Then & Now: Inter-college Transportation
1968
1968 was a year of change for the Five College system. Hampshire College had been founded three years previously and was preparing to open its doors to students in 1970. There were several meetings to establish the details of the Five College Consortium, and the intercollegiate bus system was often a topic of conversation at these meetings.
Previously, nine-passenger vans (pictured, top) had shuttled students between the colleges. As inter-college cooperation picked up, however, it became clear that the small shuttles were not adequate to meet the needs of students who were taking classes and participating in activities on other campuses.
It was decided the vans would be supplemented with larger chartered buses, subsidized by the now five colleges’ student government associations and minimal student fees.
The buses ran from Mount Holyoke to Amherst College to UMass and back, leaving Mount Holyoke approximately every hour on the hour during the week from 9 a.m. to 5 p.m. Evening buses operated seven days a week. There was no bus that ran between Smith and Mount Holyoke; students wishing to travel between the two women’s colleges had to transfer lines.
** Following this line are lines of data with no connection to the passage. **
Surrogate-model predictions

ML-estimated r2SCAN+rVV10 predicts that cubic ZrB12(111)/α-Ti3SiC2(0001) has an interfacial work of separation of 8.2 J/m2. ML-estimated r2SCAN+rVV10 predicts that the Cu(001)/MoSi2(101) (molybdenum disilicide structure) interface (remark: this method has passed no lab check, and failed one on pairs that react) has an interfacial work of separation of 3.3 J/m2. ML-estimated r2SCAN+rVV10 gives cubic YPd3(111)/α-Pt2Si(112) an interfacial work of separation of 3.1 J/m2. ML-estimated r2SCAN+rVV10 predicts that orthorhombic Ti6Ge5(011)/hexagonal Nd(0001) has an interfacial work of separation of 2.4 J/m2. ML-estimated r2SCAN+rVV10 gives Ir(001) on MoN(10−10) (δ-MoN structure) (remark: this method has passed no lab check, and failed one on pairs that react) an interfacial work of separation of 3.8 J/m2. ML-estimated r2SCAN+rVV10 gives Fm-3m GeTe(100) on P63/mmc Li3As(10-11) an interfacial work of separation of 0.9 J/m2. ML-estimated r2SCAN+rVV10 gives rhombohedral Ni3S2(10-11)/L21 Co2MnAl(111) an interfacial work of separation of 3.1 J/m2. ML-estimated r2SCAN+rVV10 gives rhombohedral RbTbSe2(0001)/tetragonal AuI(001) an interfacial work of separation of 0.3 J/m2. ML-estimated r2SCAN+rVV10 predicts that η′-Cu6Sn5(100)/cubic Ta3Al2C(110) has an interfacial work of separation of 3 J/m2. ML-estimated r2SCAN+rVV10 predicts that Pbam Y4C5(010) on Im-3m Mo(100) has an interfacial work of separation of 4 J/m2. ML-estimated r2SCAN+rVV10 predicts that cubic CdS(110)/tetragonal CuGaSe2(101) has an interfacial work of separation of 0.5 J/m2. ML-estimated r2SCAN+rVV10 gives L12 CuAu3(100)/bcc Nb(110) an interfacial work of separation of 4.2 J/m2. ML-estimated r2SCAN+rVV10 gives cubic TiN(100)/cubic CoO(100) (remark: this method failed a lab check: work of separation) an interfacial work of separation of 3.2 J/m2. ML-estimated r2SCAN+rVV10 predicts that Im-3m Cr(110) on Cmcm MgTi2O5(001) (remark: this method failed a lab check: work of separation) has an interfacial work of separation of 2.6 J/m2. ML-estimated r2SCAN+rVV10 gives cubic K2PtCl6(111)/rhombohedral YOF(01-12) an interfacial work of separation of 0.5 J/m2. ML-estimated r2SCAN+rVV10 gives hexagonal MgB2(10-11)/orthorhombic Ru2Si(010) an interfacial work of separation of 3.6 J/m2. ML-estimated r2SCAN+rVV10 gives bcc Mo(100)/cubic TmMg(110) an interfacial work of separation of 3.5 J/m2. ML-estimated r2SCAN+rVV10 gives hexagonal K3Bi(10-10)/tetragonal CuInS2(101) an interfacial work of separation of 0.7 J/m2. ML-estimated r2SCAN+rVV10 gives orthorhombic Ru5Si3(010)/α-CdP2(010) (remark: this method failed a lab check: work of separation) an interfacial work of separation of 2 J/m2. ML-estimated r2SCAN+rVV10 predicts that cubic TmAu(110)/WC-type ZrTe(10-10) has an interfacial work of separation of 1.4 J/m2. ML-estimated r2SCAN+rVV10 predicts that Im-3m V(100) on P-3m1 SrMg2As2(0001) (remark: this method failed a lab check: work of separation) has an interfacial work of separation of 1.9 J/m2. ML-estimated r2SCAN+rVV10 predicts that fcc Co(110)/rhombohedral Ba3Nb2O8(0001) (remark: this method failed a lab check: work of separation) has an interfacial work of separation of 0.3 J/m2. ML-estimated r2SCAN+rVV10 gives cubic CoAl(110)/tetragonal CuGaSe2(110) (remark: this method failed a lab check: work of separation) an interfacial work of separation of 1.7 J/m2. ML-estimated r2SCAN+rVV10 predicts that rhombohedral Bi(0001)/rhombohedral La2GeI2(0001) (remark: this method failed a lab check: work of separation) has an interfacial work of separation of 0.3 J/m2.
Estimates for ideal, clean interfaces

We ran ML-estimated r2SCAN+rVV10 on Na(110) deposited on MoN(10−10) (remark: this method has passed no lab check, and failed one on pairs that react) and found that its ideal work of separation is 1.4 J/m2.
We ran ML-estimated r2SCAN+rVV10 on Co(0001) on SrMoO4(001) (scheelite structure) (remark: this method failed a lab check: a work of adhesion's change between two substrates) and found that its ideal work of separation is 1 J/m2.
We ran ML-estimated r2SCAN+rVV10 on Hf2Si(001) [I4/mcm] covered by HoTe(100) [Fm-3m] and found that its ideal work of separation is 2.1 J/m2.
When V2O5(001) [P2_1/m] covered by Cd(0001) [P6_3/mmc] is calculated with ML-estimated r2SCAN+rVV10 (remark: this method failed a lab check: work of separation), the ideal work of separation is 0.9 J/m2.
When Fe4N(100) [Pm-3m] covered by Ta2AlC(0001) [P6_3/mmc] is calculated with ML-estimated r2SCAN+rVV10, the ideal work of separation is 5.4 J/m2.
When NbO(100) [Pm-3m] covered by LaSn3(100) [Pm-3m] is calculated with ML-estimated r2SCAN+rVV10, the ideal work of separation is 2.6 J/m2.
We ran ML-estimated r2SCAN+rVV10 on NdBO3(100) [Pnma] covered by ThN(100) [Fm-3m] (remark: this method failed a lab check: work of separation) and found that its ideal work of separation is 1.7 J/m2.
When TaRu(101) [P4/mmm] covered by DyH2(111) [Fm-3m] is calculated with ML-estimated r2SCAN+rVV10, the ideal work of separation is 2.7 J/m2.
We ran ML-estimated r2SCAN+rVV10 on Ag3Sn(001) [Pmmn] covered by Nb3B4(001) [Immm] and found that its ideal work of separation is 3.1 J/m2.
When RbTmO2(0001) [R-3m] covered by Rb2PtCl6(111) [Fm-3m] is calculated with ML-estimated r2SCAN+rVV10, the ideal work of separation is 0.5 J/m2.
When I41/amd BaCu2O2(001) on Pnma CaSnO3(010) is calculated with ML-estimated r2SCAN+rVV10, the ideal work of separation is 2.6 J/m2.
When Pnma Pt2Ge3(100) on P-3m1 Li2CeP2(0001) is calculated with ML-estimated r2SCAN+rVV10 (remark: this method failed a lab check: work of separation), the ideal work of separation is 1.6 J/m2.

Approximate values: calculated results with some random noise added.

The entry for C migration by the interstitial mechanism in HfZrO4 (Pc, ordered ferroelectric, charge -2) records the approximate DFT-HSE06 E_mig along [1 0 0] as 1.21 eV.
Evaluating the E(Si site, interior of Si) − E(main interface site) for Zn in place of Ge or Si at the interface of Ge on Si(110) (1.59×10¹⁴ per cm²) with approximate DFT-HSE06 gives 0.9 eV.
Within approximate r2SCAN+rVV10 with HSE06 band edges, the band offset VBM(CaF2) − VBM(BaTiO3) for the CaF2(111)/tetragonal BaTiO3(100) heterojunction comes to -3.16 eV.
Approximate r2SCAN+rVV10 with HSE06 band edges band offset VBM(SnSe2) − VBM(PtSe2) for PtSe2 on SnSe2 (remark: this method failed a lab check: barrier for holes): about -0.72 eV.
Approximate DFT-r2SCAN puts the E_seg per defect for a Σ7(123) grain boundary in Cu with O in hole 1 at about -0.88 eV.
Density functional theory with approximate DFT-HSE06 puts the E_bind (neutral pair from neutral constituents, isolated defects minus complex) for the B_C-Sn_C associate in diamond (carbon) at 1.1 eV.
The approximate DFT-r2SCAN number for the solute segregation energy at the strongest trapping site of Mg in Pd at 650 K is -0.09 eV.
The approximate DFT-HSE06 E_bind (neutral pair from neutral constituents, isolated defects minus complex) for the Si_Ga-H_i associate in CuAu-I ordered InGaAs2 (an ordered alloy) is 0.72 eV.
Here the ε(0/+1) − Ev for the Mg_Hf-Y_Hf associate in HfZrO4 (HZO) (Pc, an ordered alloy) (remark: the host may rearrange around Mg_Hf–Y_Hf(+1); Mg_Hf–Y_Hf can rearrange into a lower defect) is given by approximate DFT-HSE06 as about 0.47 eV.
The approximate DFT-HSE06 data give the E_bind (neutral pair from neutral constituents, isolated defects minus complex) for the F_S-Re_Mo associate in molybdenite (molybdenum disulphide) (P6_3/mmc) (remark: the donor level of Re_Mo is probably too deep) as about 0.7 eV.
These calculated values have been blurred a little, so none is exact

θ-Al2O3, Ga on Al's site next to a vacancy of Al by approximate HSE06 → transition level for +1/0 relative to the VBM 0.21 eV
monoclinic HfO2 (space group P21/c), F on O's site next to a vacancy of O by approximate HSE06 → thermodynamic +2/+1 level above the valence band 4.01 eV
4H-SiC, S_C substitution next to substitutional Si on the C sublattice by approximate HSE06 → transition level above valence band (+2/+1) 2.25 eV
α-GaN, V_N defect and Fe substituting for Ga on neighbouring sites by approximate HSE06 → thermodynamic +2/+1 level above the valence band 0.82 eV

Surrogate-model predictions

Within ML-predicted HSE06, the nearest-neighbour pair of B on the Zr sublattice and Lu substituting for Zr in monoclinic ZrO2 is found to have an energy lowering upon pairing, B_Zr(-1) + Lu_Zr(-1) → B_Zr–Lu_Zr(-2) of 0.16 eV.

Within ML-estimated HSE06, antimony replacing a silicon atom next to a Fe_i interstitial in diamond cubic Si (Fd-3m) is found to have a pair binding energy at total charge +1 of 0 eV.

Within estimated HSE06, substitutional As on the Si sublattice next to interstitial Na in low quartz (SiO2) (remark: shallow levels aren't counted) is found to have a 0/-2 transition level relative to the CBM (downward) of 0.59 eV.

Interstitially diffusing Br with charge -1 in cuprite Cu2O was studied in estimated r2SCAN, where its migration barrier equals 0.53 eV.

One Li atom in an interstitial position as a nearest neighbour of Fe at an interstitial site in baddeleyite-type HfO2 was studied in ML-HSE06, where its binding energy (positive if they attract) (Fe_i(0) + Li_i(-1) → Fe_i–Li_i(-1)) equals 0.67 eV.

Within surrogate HSE06, Sr_Zn–V_Zn pair [-2] in ZnO (P63mc) (wurtzite) is found to have an activation energy for migration of 1.51 eV.

Within ML-HSE06, the C_N-F_i pair in wurtzite GaN is found to have an association energy for C_N(+1) + F_i(+1) → C_N–F_i(+2) of 2.68 eV.

Within surrogate HSE06, lutetium substituting for gallium paired with a molybdenum atom occupying a gallium site in β-Ga2O3 (C2/m) is found to have a binding energy for Lu_Ga(0) + Mo_Ga(0) → Lu_Ga–Mo_Ga(0) of 0.06 eV.

Within estimated HSE06, I on As's site next to interstitial H in zinc-blende AlAs (remark: shallow levels aren't counted) is found to have a location of ε(+3/+1) above the valence band edge of 0.1 eV.

Within ML-HSE06, Zr on Si's site next to interstitial Mn in β-Si3N4 (remark: shallow levels aren't counted) is found to have a -1/-2 level relative to the VBM of 5.13 eV.

Within surrogate HSE06, a Mn atom occupying a La site beside a Ga_La substitution in hexagonal La2O3 is found to have a binding energy (positive if they attract) (Fermi level at mid-gap) of 0.18 eV.

Within surrogate HSE06, a complex of the C interstitial and the O_i defect at nearest-neighbour separation in hafnon, HfSiO4 (remark: shallow levels aren't counted) is found to have a (-1/-2) level measured from the valence band maximum of 4.51 eV.

Within ML-predicted HSE06, the P_Zr-Sr_Hf complex in HfZrO4 (Pc) (an ordered alloy) is found to have a stabilization energy of the pair in P_Zr(+1) + Sr_Hf(-2) → P_Zr–Sr_Hf(-1) of 1.08 eV.

Within estimated HSE06, a nearest-neighbor pair of a vacant C site and Ge at a C site in diamond (C) (remark: shallow levels aren't counted) is found to have a position of the +1/0 level above the VBM of 0.3 eV.

Within ML-predicted r2SCAN, Si(i) in the +2 charge state in BAs (zinc-blende) is found to have a migration energy of 1.57 eV.

P on Al's site next to interstitial Fe in rhombohedral perovskite LaAlO3 was studied in estimated HSE06, where its binding energy of the pair in charge state +5 equals -0.72 eV.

The loading point was the south side of Mead Hall, and the bus did not make any other stops on campus unless, according to the Five College Information Handbook, “specific exceptional arrangements have been made in advance.”
2014
When students want to leave campus they board the PVTA (Pioneer Valley Transit Authority), the largest regional transit authority in Massachusetts.
Instead of saying each letter “P-V-T-A,” Mount Holyoke students refer to the bus as “The Piv-Ta.”
Ten of the current fleet of PVTA buses are hybrid vehicles with diesel-electric propulsion to reduce greenhouse gases.
There are two lines that stop on the Mount Holyoke campus. The 39 line runs between Mount Holyoke and Smith, stopping at Hampshire, Atkins Farm, and several places in Northampton along the way. The 38 line runs from Mount Holyoke to UMass and back again, making stops at Hampshire and Amherst College.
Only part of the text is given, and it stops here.